[Biopython-dev] Optimization of PDBParser and friends

Wed Sep 5 20:24:23 UTC 2012

Hello all,

Some news.

A. The OrderedDict implementation is quite slow. It essentially slows down
the parser by 30%, rendering all the improvements I had done moot.
Therefore, although it's a great idea, a major reason for these updates is
speed so I think it might not be worth it.

B. As an alternative to this, I implemented the following. Entity has now
only child_dict, and is a general dictionary. However, each Object (Model,
Chain, Residue, Atom) gets their own __cmp__ method overloaded with the
information in the "_sort" methods that already existed.
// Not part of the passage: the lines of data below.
Task: estimate the r2SCAN meta-GGA result for Ag₃Ti (P6₃/mmc) (under biaxial strain of -1% in the (0001) plane).
Answer: electronic DOS in a window of about ±0.2 eV centered on the Fermi energy 0.730 states/eV per atom, spin polarisation in the vicinity of the Fermi level 40.01 % and maximum atom-resolved spin moment 1.246 μB

Task: estimate the PET-OMAD-S (machine-learned potential) result for In4Ga2P3As3 (P3m1).
Answer: volume 25.0 Å3/atom

Q: What does DFT (PBEsol) give for Mg₆O₇Zn (Immm)?
A: The lowest optical phonon frequency at Γ (imaginary shown as negative) is 121.2 cm-1, the mean electronic dielectric constant ε∞ is 3.424, the κl,avg (300 K) is 19.16 W/m·K, the isotropic average of the lattice thermal conductivity tensor at 300 K in the absence of isotopic disorder is 20.08 W/m·K and the directionally averaged long-wavelength refractive index is 1.851.

Task: estimate the r2SCAN+SOC result for F₆LiP (Fm3̄m).
Answer: volume 11.9 Å3/atom

Q: What does r2SCAN meta-GGA give for GeLi₂SeTe (P2₁/m)?
A: The ρ is 4.108 g/cm^3, the average distance from each atom to its closest neighbor is 2.570 Å, the lattice constant a is 6.067 Å, the unit-cell parameter b is 4.007 Å, the β angle of the conventional unit cell is 103.2 degrees and the Li-site bond distance averaged over the first neighbor shell is 2.782 Å.

Q: What does OFR2 give for FeRuB2 (Imm2)?
A: The electronic DOS in a window of about ±0.2 eV centered on the Fermi energy is 0.442 states/eV per atom and the average electron speed at the Fermi level is 3.996 10⁵ m/s.

Task: estimate the r2SCAN+SOC result for Co3AgC (Pm-3m).
Answer: electronic DOS in a window of about ±0.2 eV centered on the Fermi energy 0.389 states/eV per atom, maximum atom-resolved spin moment 1.601 μB and maximum on-site orbital magnetic moment (absolute value) 0.089 μB

Task: estimate the SOGGA11 result for CuRhTa₆W₄ (I4/mmm).
Answer: electronic DOS in a window of about ±0.4 eV centered on the Fermi energy 0.749 states/eV per atom

Q: What does PET-OMAD-S (machine-learned potential) give for CsLiTe (P4/nmm)?
A: The lowest optical phonon frequency at Γ (imaginary shown as negative) is 46.07 cm-1, the κl,avg (300 K) is 0.952 W/m·K, the κ_lat ⊥ c at 300 K is 1.181 W/m·K, the phonon thermal conductivity along the c-axis at 300 K is 0.495 W/m·K and the isotropic average of the lattice thermal conductivity tensor at 300 K in the absence of isotopic disorder is 0.963 W/m·K.

Q: What does rev-vdW-DF2 give for Re₄S₄SeTe₃ (R3m) (under biaxial strain of -0.5% in the (0001) plane)?
A: The volume is 21.0 Å3/atom.

Task: estimate the r2SCAN meta-GGA result for CLaRh₂Si₂ (I4/mmm).
Answer: lowest optical phonon frequency at Γ (imaginary shown as negative) 99.06 cm-1

Task: estimate the PET-OMAD-S (machine-learned potential) result for GeMg₂O₆Si (R3).
Answer: arithmetic mean of the Voigt and Reuss shear moduli 107.6 GPa, E_Hill 270.1 GPa, frequency of the highest optical mode at Γ in the computed cell 726.1 cm-1, polycrystalline Poisson's ratio ν (Hill average) 0.255, longitudinal sound speed in the polycrystalline material 8.651 km/s and transverse sound velocity vt of the polycrystalline aggregate 4.959 km/s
DFT results

Compound  Space group  Functional  Result
Cr2Ti3Sn(PO4)6  P1  r²SCAN+U  shortest P–O bond length 1.50 Å; shortest Ti–O bond length 1.89 Å; shortest Sn–O bond length 1.98 Å; shortest Cr–O bond length 2.08 Å
Pb2(CO3)F2  Pbcn  DFT (r2SCAN)  shortest C–O bond length 1.29 Å; shortest Pb–F bond length 2.45 Å
LiPuBr6  C2/m  r²SCAN+rVV10  shortest Pu–Br bond length 2.66 Å; shortest Li–Br bond length 2.67 Å
3R-lithium titanium disulfide  R-3m  DFT (r2SCAN)  shortest Ti–S bond length 2.48 Å; shortest Li–S bond length 2.59 Å
Ni2Pt2Zn3  C2/m  DFT (r2SCAN)  shortest Ni–Zn bond length 2.51 Å; shortest Ni–Pt bond length 2.58 Å; shortest Pt–Zn bond length 2.59 Å
MgTaNbO6  P-31c  DFT (r2SCAN)  shortest Nb–O bond length 1.99 Å; shortest Ta–O bond length 1.99 Å; shortest Mg–O bond length 2.18 Å
Pa8ZrS17  C2/m  DFT (r2SCAN)  shortest Zr–S bond length 2.47 Å; shortest Pa–S bond length 2.72 Å
K2InTiBr6  P-1  r²SCAN+U+rVV10  shortest Ti–Br bond length 2.56 Å; shortest In–Br bond length 3.13 Å; shortest K–Br bond length 3.27 Å
CaCoZn3  Cmcm  DFT (r2SCAN)  d_NN(Co–Co) 2.45 Å; shortest Co–Zn bond length 2.47 Å; shortest Ca–Zn bond length 2.99 Å
Bi2NiTeO8  Cmmm  r²SCAN+U  shortest Te–O bond length 1.94 Å; shortest Ni–O bond length 1.99 Å; shortest Bi–O bond length 2.15 Å
CsSb4Cl13  I-4  r²SCAN+rVV10  shortest Sb–Cl bond length 2.38 Å; shortest Cs–Cl bond length 3.42 Å
Ca3Zn3Ga2  Cmcm  DFT (r2SCAN)  shortest Zn–Ga bond length 2.55 Å; shortest Ca–Zn bond length 3.08 Å
LaY2Cu2Ga2  R-3m  DFT (r2SCAN)  shortest Cu–Ga bond length 2.55 Å; shortest Y–Ga bond length 2.90 Å; shortest La–Cu bond length 3.29 Å
Sr2RhPdZn  Imm2  DFT (r2SCAN)  shortest Rh–Zn bond length 2.54 Å; shortest Pd–Zn bond length 2.65 Å; shortest Sr–Rh bond length 3.15 Å
Ti4NbZn  C2/m  DFT (r2SCAN)  d_NN(Ti–Ti) 2.75 Å; shortest Ti–Zn bond length 2.77 Å; shortest Ti–Nb bond length 2.82 Å
HfTeS  P3m1  r²SCAN+rVV10  shortest Hf–S bond length 2.54 Å; shortest Hf–Te bond length 2.88 Å
RuRh2Ga4  I4/mmm  DFT (r2SCAN)  shortest Rh–Ga bond length 2.57 Å; shortest Ru–Ga bond length 2.57 Å
Na2AsS3  C2/m  DFT (r2SCAN)  shortest As–S bond length 2.15 Å; shortest Na–S bond length 2.89 Å
Sr3Rh2Au2Ge4  Immm  DFT (r2SCAN)  d_NN(Ge–Ge) 2.46 Å; shortest Rh–Ge bond length 2.47 Å; shortest Au–Ge bond length 2.56 Å; shortest Sr–Au bond length 3.31 Å; shortest Sr–Ge bond length 3.31 Å
Sr3La3MgTe8  R-3m  r²SCAN+rVV10  shortest Mg–Te bond length 3.08 Å; shortest La–Te bond length 3.22 Å; shortest Sr–Te bond length 3.27 Å
ScU3O10  P-1  r²SCAN+U  shortest U–O bond length 1.86 Å; shortest Sc–O bond length 2.03 Å
CaPt4Bi12  Im-3  r²SCAN+rVV10  shortest Pt–Bi bond length 2.78 Å; shortest Ca–Bi bond length 3.68 Å
BaB2Br8  C2/c  r²SCAN+rVV10  shortest B–Br bond length 1.96 Å; shortest Ba–Br bond length 3.25 Å
RaHg4  I4/mmm  DFT (r2SCAN)  d_NN(Hg–Hg) 2.90 Å; shortest Ra–Hg bond length 3.61 Å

DFT results

[PBEsol] Ni3Sn (P63/mmc), (0001) surface, 4.2 Å film: DOS within ~0.2 eV of EF = 1.424 states/eV per atom
[PBEsol] NbSSe (P3m1) (remark: doubtful): DOS within ~0.4 eV of EF = 0.687 states/eV per atom
[LDA] H2NiO2 (#164), two-dimensional crystal, 3 monolayers: ionization potential (IP) = 2.24 eV
[revPBE] TaRuCoAl (P4mm), (110) surface, 8.8 Å film (remark: doubtful: it includes the strain energy of another functional's geometry): E_surf = 1.78 J/m^2
[optB88-vdW] rock-salt lead monoselenide (#225): Voigt–Reuss–Hill shear modulus = 26.92 GPa, Young's modulus (Voigt–Reuss–Hill average) = 67.42 GPa, C11 = 112.3 GPa, C12 = 11.82 GPa, C44 = 17.26 GPa, VRH Poisson's ratio = 0.252 [expt.: shear modulus = 25.3 GPa (300 K, ultrasonic pulse-echo), Young's modulus = 64.3 GPa (polycrystal, PECS sintered, resonant ultrasound spectroscopy), C11 = 123.7 GPa (rock salt, 298 K), C12 = 19.7 GPa (rock salt, 77.4 K), C44 = 16 GPa (cubic), Poisson's ratio = 0.291 (isotropic average of measured elastic constants)]
[PBEsol] ordered Mg0.75Zn0.25Se0.5S0.5 (#123): calculated density = 4.068 g/cm^3, mean nearest-neighbor separation = 2.633 angstrom, unit-cell parameter a = 5.266 angstrom, cell parameter along the c axis = 5.305 angstrom, average bond length from S to its 6 closest atoms = 2.639 angstrom, average bond length from Se to its 6 closest atoms = 2.639 angstrom
[PW91] zinc-blende CdS (F-43m), (110) surface, 12.4 Å film (remark: doubtful: it includes the strain energy of another functional's geometry): E_surf = 0.36 J/m^2
[LDA] InScYN3 (#107): computed smallest valence-to-conduction band gap at the same k-point = 0.550 eV
[revPBE] SnIn (#194), (10-10) slab, 4.0-Å-thick slab (remark: doubtful): DOS within ~0.2 eV of EF = 0.716 states/eV per atom
[PBEsol] Al6Ni (#166), (11-20) slab, 4.2-Å-thick slab: work function = 4.34 eV
[PBEsol] NiPdGe2 (#31), (100) slab, 5.3-Å-thick slab: work function = 4.43 eV
[PBE] Cd2PI (P3m1), (11-20) surface, 8.7 Å film (remark: doubtful: it includes the strain energy of another functional's geometry): E_surf = 0.25 J/m^2
[PBE] SrCeO3 (P3m1), (11-20) surface, 9.6 Å film: ionization potential (IP) = 4.22 eV
[RPBE] cadmium tin diarsenide (CdSnAs2) (#166): DOS within ~0.4 eV of EF = 0.500 states/eV per atom
[optB88-vdW] ordered Hg0.8Zn0.2Te (#44), (100) slab, 4.5-Å-thick slab: computed band gap Eg = 1.84 eV
[PBEsol] Ge3Si2 (P1), As substituting for Ge (site 2 of 6), 1 in 18 (remark: doubtful): energy of substitution = 0.50 eV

In this way, a
simple sorting of the values of the dictionary returns an ordered list. I
tweaked the Atom.__cmp__ to first sort N CA C O atoms and then
alphabetically. I also added that inorganic atoms such as Calcium come at
the end. This will make things a bit nicer when Calcium is involved for
example. Finally, the only downside to this seems to be that we lose the
order in which residues are inserted. Ie. if residue 151 is the first of
the PDB file and all others range from 1-150, then this first 151 is going
to be placed at the end when you iterate. However, from my experience and
in my opinion, not only this is logical, but it also rarely happens in real
PDB files.

C. I am strongly in favour of removing most (if not all) set/get methods
and replace them by direct attribute access. For instance,
"atom.get_parent() --> atom.parent". Saves some space in the code and makes
things more transparent.

D. I edited the PDBParser to tweaks a few things, nothing major. The file
handle is now treated as an iterator throughout the parsing and it should
be more memory-friendly. The line counter is still preserved. I also added
a test to make the get_header argument actually work.

E. General things here and there that I can't just remember..

F. Unittests are breaking everywhere. Checking why, but it all seems
related to this sorting issue.

Cheers,

João